Now, keeping in mind those definitions, look at the following measures that have been prefiled by various Republican legislators:
- Proposing a removal of all capital-gains tax, which would make Arkansas one of a very, very small number of states that has such an exception;
- Suggesting that, despite the fact that your proposed legislation could not have any actual effect, Arkansas should adopt a measure challenging the authority of the federal government;
- Prefiling bills creating any number of new, narrow tax exemptions for certain groups, despite the fact that the exemptions would have no demonstrable positive impact on the economy;
- Suggesting new, unnecessary legal hoops for family law that are not designed to solve a real problem and could result in confusion and even unwitting bigamy down the road;
- Giving tax credits to certain lower-income families where one parent chooses to stay at home with infants;
- Providing tax credits to people who build “green” homes;
- Creating new government oversight related to prescription drugs;
- Proposing new rules that would give more government oversight over dietary supplements;
- Restricting grocers and other retailers from using single-use plastic bags;
- Prohibiting the commercial use of vehicle accident reports for ninety days following the accident; and
- Requiring employees to contribute .5% of all wages earned to the Unemployment Compensation Fund.

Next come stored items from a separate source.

## SrPd4Si (space group Pmma)
HSE03 results
density of states within about 0.4 eV of the Fermi level: 0.270 states/eV per atom

## Na₂AgPbCl₆ (space group R3, No. 146), Ca substitutional on Na (site 1 of 2), 1 in 8
PBEsol results
density of states within about 0.4 eV of the Fermi level: 0.292 states/eV per atom

## Cr₅S₈ (space group C2/m, No. 12), O substitutional on S (site 2 of 3), 1 in 16
HSE06 results
remark: not the ground state
density of states within about 0.4 eV of the Fermi level: 0.116 states/eV per atom
spin polarisation near the Fermi level: 89.72 %
net spin moment of the cell: 28 μB
largest spin moment on one atom: 3.003 μB

## SrZn₂In (space group R3m, No. 160), neutral Zn vacancy defect (6-fold site), 32-atom cell
HSE06 results
density of states within about 0.4 eV of the Fermi level: 0.416 states/eV per atom

## GeP (space group R-3m)
LDA results
density of states within about 0.4 eV of the Fermi level: 0.075 states/eV per atom

## LaY₂InO (space group P4/mmm, No. 123), neutral O vacancy defect, 30-atom cell
PBEsol results
density of states within about 0.4 eV of the Fermi level: 0.687 states/eV per atom

## La2PdCu3Ge4 (space group P-4m2), neutral Ge-on-Cu antisite (5-fold site), 30-atom cell
HSE06 results
density of states within about 0.4 eV of the Fermi level: 0.304 states/eV per atom

## Ti₉InAl₂ (space group P4/mmm, No. 123), neutral Al vacancy defect, 24-atom cell
r²SCAN results
density of states within about 0.4 eV of the Fermi level: 1.259 states/eV per atom

## CsCl-type FeSi
LDA results
density of states within about 0.4 eV of the Fermi level: 0.490 states/eV per atom

## ScIBr (space group P2₁/m, No. 11)
MS-PBEl results
density of states within about 0.4 eV of the Fermi level: 0.685 states/eV per atom

## Nb₂VWC₃ (space group R3m, No. 160), neutral Nb on the W site, 28-atom cell
r2SCAN+D3(BJ)-ATM+SOC results
density of states within about 0.4 eV of the Fermi level: 0.372 states/eV per atom

## Nb4MoSi3 (space group C2/c), neutral Mo vacancy, 32-atom cell
MS-PBEl results
density of states within about 0.4 eV of the Fermi level: 0.591 states/eV per atom

## ordered Sn₀.₅Si₁.₅GeC (space group P3m1, No. 156)
mBEEF results
density of states within about 0.4 eV of the Fermi level: 0.084 states/eV per atom

## AlB2-type MnB2 (space group P6/mmm), S substituting for B, 1 in 16
r²SCAN results
density of states within about 0.4 eV of the Fermi level: 0.327 states/eV per atom
net spin moment of the cell: 0.005 μB
largest spin moment on one atom: 3.293 μB

## Ba₂SrPd₄Bi₃ (space group C222, No. 21), Cd substitutional on Bi (5-fold site), 1 in 9
r²SCAN results
density of states within about 0.4 eV of the Fermi level: 0.413 states/eV per atom

## Ti₆VRh₅ (space group C2/m, No. 12), Au substitutional on Rh (next to 4 Rh, 8 Ti and 2 V), 1 in 15
mBEEF results
density of states within about 0.4 eV of the Fermi level: 0.879 states/eV per atom

## La8Sn5Te (space group I-4), neutral La vacancy (site 1 of 2), 28-atom cell
PBEsol results
density of states within about 0.4 eV of the Fermi level: 0.753 states/eV per atom

## C15 TiCo2 (space group Fd-3m), Ge substituting for Ti, 25% Ge
r²SCAN results
density of states within about 0.4 eV of the Fermi level: 1.320 states/eV per atom

## SrCu2O3 (space group Cmmm), In substituting for Sr, 1 in 6
HSE06 results
remark: doubtful: this method may have relaxed the cell to another structure than the given one
density of states within about 0.4 eV of the Fermi level: 0.243 states/eV per atom

## Zn13Al2 (space group R-3m)
r²SCAN results
density of states within about 0.4 eV of the Fermi level: 0.281 states/eV per atom

## YPd₃AuB (space group P6/mmm, No. 191), Hf substitutional on Y (18-fold site), 1 in 6
r²SCAN results
density of states within about 0.4 eV of the Fermi level: 0.405 states/eV per atom

## AgAl (space group C2/m)
HSEsol results
density of states within about 0.4 eV of the Fermi level: 0.214 states/eV per atom

## Ti₄CrGa₃ (space group I4/mmm, No. 139), Ta substitutional on Ti, 1 in 16
MS-PBEl results
density of states within about 0.4 eV of the Fermi level: 0.658 states/eV per atom

## Y₅S₆ (space group C2/m, No. 12), neutral Y vacancy defect (site 2 of 3), 33-atom cell
r2SCAN+SOC results
density of states within about 0.4 eV of the Fermi level: 0.294 states/eV per atom

## Rh7Pt5 (space group C2/m), Au substituting for Pt (next to 3 Pt and 9 Rh), 20% Au
HSE06 results
density of states within about 0.4 eV of the Fermi level: 1.079 states/eV per atom

## TaNb₂MoS₈ (space group Pmm2, No. 25), neutral S vacancy defect (site 3 of 4), 24-atom cell
rVV10 results
remark: doubtful: the average over energy may be far from the value at the Fermi level itself, and can even change the other way
density of states within about 0.4 eV of the Fermi level: 0.563 states/eV per atom

## TaW₃Mo₂ (space group P4/mmm, No. 123)
r2SCAN+SOC results
density of states within about 0.4 eV of the Fermi level: 0.408 states/eV per atom

## SnCdSTe (space group Pmmn)
LDA results
density of states within about 0.4 eV of the Fermi level: 0.202 states/eV per atom

## Ni₂Cu₂Al₃ (space group R3m, No. 160)
r2SCAN+rVV10 results
density of states within about 0.4 eV of the Fermi level: 0.521 states/eV per atom

## Zr₂PdGe₂ (space group C2/m, No. 12), neutral Ge vacancy defect (next to 1 Ge, 3 Pd and 5 Zr), 30-atom cell
PBEsol results
density of states within about 0.4 eV of the Fermi level: 0.532 states/eV per atom

## W2Mo3N5 (space group P-6m2)
r²SCAN results
density of states within about 0.4 eV of the Fermi level: 0.574 states/eV per atom

## Ca2Au2PSb (space group P3m1)
vdW-DF-cx results
remark: doubtful
density of states within about 0.4 eV of the Fermi level: 0.293 states/eV per atom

What, pray tell, is “conservative” about any of those? All of them embrace change, often for nothing more than the sake of change; some ignore the concept of “cautiously moderate;” none seems predisposed to embrace the status quo (obviously), but few if any are actually “restor[ing] traditional” measures.
Don’t get me wrong here; I actually like some of those ideas quite a bit. (The tax credit for stay-at-home parents has a particularly delicious and ironic European Socialism taste to it!) However, if anything, the fact that I like some of them just further proves my point: there is a tremendous disconnect between what some of the “conservative” Republicans think they believe and what kind of legislation they actually propose.
It’s things like this that give me pause when I hear “Arkansas is a conservative state” statements. Sure, on some levels that seems self-evident. Yet, for many voters, all that seems to matter is that their candidate of choice says that s/he is a conservative, repeats some Glenn-Beck-inspired drivel, and throws around words like “socialist” and “founding fathers” and “constitution.” If the people don’t realize what they are getting, and if the elected officials don’t actually stay the straight-and-narrow when it comes to conservatism, can we really draw sweeping conclusions about the overall political leanings of the state?